Task directions = Reproduce exactly the lines from the top of the records below through the line holding "3.18 eV | - |".

____________

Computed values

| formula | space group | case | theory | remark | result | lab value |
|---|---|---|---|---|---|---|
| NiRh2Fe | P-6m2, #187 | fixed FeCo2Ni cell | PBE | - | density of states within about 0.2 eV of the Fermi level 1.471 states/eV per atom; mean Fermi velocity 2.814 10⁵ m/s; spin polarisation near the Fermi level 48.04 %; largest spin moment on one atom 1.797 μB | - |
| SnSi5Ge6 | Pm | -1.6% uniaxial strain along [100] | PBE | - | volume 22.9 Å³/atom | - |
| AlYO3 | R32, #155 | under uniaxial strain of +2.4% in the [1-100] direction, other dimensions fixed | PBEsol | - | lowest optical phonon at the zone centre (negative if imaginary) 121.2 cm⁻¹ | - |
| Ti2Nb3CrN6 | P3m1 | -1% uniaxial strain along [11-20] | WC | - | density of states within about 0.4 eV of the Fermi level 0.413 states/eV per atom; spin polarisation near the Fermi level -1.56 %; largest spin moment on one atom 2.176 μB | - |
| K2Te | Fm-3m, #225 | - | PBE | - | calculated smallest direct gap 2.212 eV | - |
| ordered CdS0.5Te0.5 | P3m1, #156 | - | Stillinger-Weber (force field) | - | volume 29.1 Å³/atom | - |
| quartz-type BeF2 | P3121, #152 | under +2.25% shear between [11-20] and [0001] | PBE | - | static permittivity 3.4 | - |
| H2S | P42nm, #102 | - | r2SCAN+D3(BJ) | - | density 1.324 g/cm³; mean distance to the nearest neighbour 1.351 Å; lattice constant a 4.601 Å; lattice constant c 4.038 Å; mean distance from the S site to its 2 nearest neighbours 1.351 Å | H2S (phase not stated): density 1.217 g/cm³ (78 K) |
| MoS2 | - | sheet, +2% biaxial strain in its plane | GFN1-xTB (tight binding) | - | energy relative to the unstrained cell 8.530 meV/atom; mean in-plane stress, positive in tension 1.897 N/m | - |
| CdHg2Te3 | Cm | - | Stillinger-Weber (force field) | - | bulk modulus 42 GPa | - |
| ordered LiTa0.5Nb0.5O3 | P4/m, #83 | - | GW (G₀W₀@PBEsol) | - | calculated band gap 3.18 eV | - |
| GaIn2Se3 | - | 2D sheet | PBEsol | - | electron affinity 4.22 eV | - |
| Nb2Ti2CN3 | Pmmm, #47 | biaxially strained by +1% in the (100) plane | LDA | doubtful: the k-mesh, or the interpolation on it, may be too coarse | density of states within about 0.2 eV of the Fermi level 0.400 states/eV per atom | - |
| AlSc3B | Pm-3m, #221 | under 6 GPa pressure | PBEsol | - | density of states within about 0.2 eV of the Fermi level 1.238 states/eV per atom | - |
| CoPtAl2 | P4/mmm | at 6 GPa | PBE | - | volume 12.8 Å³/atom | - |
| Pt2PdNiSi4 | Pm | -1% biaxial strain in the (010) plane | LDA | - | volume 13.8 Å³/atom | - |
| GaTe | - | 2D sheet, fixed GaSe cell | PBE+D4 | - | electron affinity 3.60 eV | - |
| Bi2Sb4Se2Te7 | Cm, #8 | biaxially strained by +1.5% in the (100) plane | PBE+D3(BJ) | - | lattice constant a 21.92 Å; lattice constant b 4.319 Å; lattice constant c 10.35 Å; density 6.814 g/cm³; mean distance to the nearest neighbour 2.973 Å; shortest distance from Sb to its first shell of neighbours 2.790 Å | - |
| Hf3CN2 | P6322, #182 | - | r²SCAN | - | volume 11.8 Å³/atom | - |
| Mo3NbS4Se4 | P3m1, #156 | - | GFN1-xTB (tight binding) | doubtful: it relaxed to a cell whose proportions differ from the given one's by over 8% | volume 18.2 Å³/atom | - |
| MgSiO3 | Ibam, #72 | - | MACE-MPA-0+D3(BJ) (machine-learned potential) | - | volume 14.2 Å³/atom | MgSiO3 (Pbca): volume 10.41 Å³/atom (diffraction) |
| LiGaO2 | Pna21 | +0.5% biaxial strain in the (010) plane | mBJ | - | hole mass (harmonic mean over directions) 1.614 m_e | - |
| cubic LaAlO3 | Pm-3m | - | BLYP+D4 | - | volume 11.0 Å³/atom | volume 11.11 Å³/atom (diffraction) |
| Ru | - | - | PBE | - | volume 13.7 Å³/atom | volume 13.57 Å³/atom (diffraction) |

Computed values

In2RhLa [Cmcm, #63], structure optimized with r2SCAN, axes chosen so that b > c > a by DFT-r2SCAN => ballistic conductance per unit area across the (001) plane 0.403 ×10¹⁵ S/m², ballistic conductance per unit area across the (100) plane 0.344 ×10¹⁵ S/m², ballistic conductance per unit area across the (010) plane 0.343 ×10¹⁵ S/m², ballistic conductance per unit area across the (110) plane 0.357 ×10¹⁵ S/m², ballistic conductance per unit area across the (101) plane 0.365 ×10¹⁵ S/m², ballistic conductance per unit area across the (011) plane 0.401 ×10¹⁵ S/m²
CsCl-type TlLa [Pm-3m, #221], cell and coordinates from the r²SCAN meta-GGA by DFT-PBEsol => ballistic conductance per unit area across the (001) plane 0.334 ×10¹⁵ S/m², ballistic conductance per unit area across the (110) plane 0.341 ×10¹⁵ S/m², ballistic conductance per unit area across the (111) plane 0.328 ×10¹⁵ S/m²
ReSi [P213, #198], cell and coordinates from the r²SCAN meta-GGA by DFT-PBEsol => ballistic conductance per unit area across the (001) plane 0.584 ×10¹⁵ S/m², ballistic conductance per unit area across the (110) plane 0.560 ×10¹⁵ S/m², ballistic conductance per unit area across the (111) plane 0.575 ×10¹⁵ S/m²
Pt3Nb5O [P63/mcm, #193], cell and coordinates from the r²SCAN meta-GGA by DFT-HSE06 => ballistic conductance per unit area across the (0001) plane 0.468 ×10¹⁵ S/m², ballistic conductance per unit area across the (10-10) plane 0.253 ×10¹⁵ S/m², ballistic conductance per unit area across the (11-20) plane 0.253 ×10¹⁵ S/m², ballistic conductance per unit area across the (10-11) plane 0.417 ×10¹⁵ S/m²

____________

Response =
Computed values

| formula | space group | case | theory | remark | result | lab value |
|---|---|---|---|---|---|---|
| NiRh2Fe | P-6m2, #187 | fixed FeCo2Ni cell | PBE | - | density of states within about 0.2 eV of the Fermi level 1.471 states/eV per atom; mean Fermi velocity 2.814 10⁵ m/s; spin polarisation near the Fermi level 48.04 %; largest spin moment on one atom 1.797 μB | - |
| SnSi5Ge6 | Pm | -1.6% uniaxial strain along [100] | PBE | - | volume 22.9 Å³/atom | - |
| AlYO3 | R32, #155 | under uniaxial strain of +2.4% in the [1-100] direction, other dimensions fixed | PBEsol | - | lowest optical phonon at the zone centre (negative if imaginary) 121.2 cm⁻¹ | - |
| Ti2Nb3CrN6 | P3m1 | -1% uniaxial strain along [11-20] | WC | - | density of states within about 0.4 eV of the Fermi level 0.413 states/eV per atom; spin polarisation near the Fermi level -1.56 %; largest spin moment on one atom 2.176 μB | - |
| K2Te | Fm-3m, #225 | - | PBE | - | calculated smallest direct gap 2.212 eV | - |
| ordered CdS0.5Te0.5 | P3m1, #156 | - | Stillinger-Weber (force field) | - | volume 29.1 Å³/atom | - |
| quartz-type BeF2 | P3121, #152 | under +2.25% shear between [11-20] and [0001] | PBE | - | static permittivity 3.4 | - |
| H2S | P42nm, #102 | - | r2SCAN+D3(BJ) | - | density 1.324 g/cm³; mean distance to the nearest neighbour 1.351 Å; lattice constant a 4.601 Å; lattice constant c 4.038 Å; mean distance from the S site to its 2 nearest neighbours 1.351 Å | H2S (phase not stated): density 1.217 g/cm³ (78 K) |
| MoS2 | - | sheet, +2% biaxial strain in its plane | GFN1-xTB (tight binding) | - | energy relative to the unstrained cell 8.530 meV/atom; mean in-plane stress, positive in tension 1.897 N/m | - |
| CdHg2Te3 | Cm | - | Stillinger-Weber (force field) | - | bulk modulus 42 GPa | - |
| ordered LiTa0.5Nb0.5O3 | P4/m, #83 | - | GW (G₀W₀@PBEsol) | - | calculated band gap 3.18 eV | - |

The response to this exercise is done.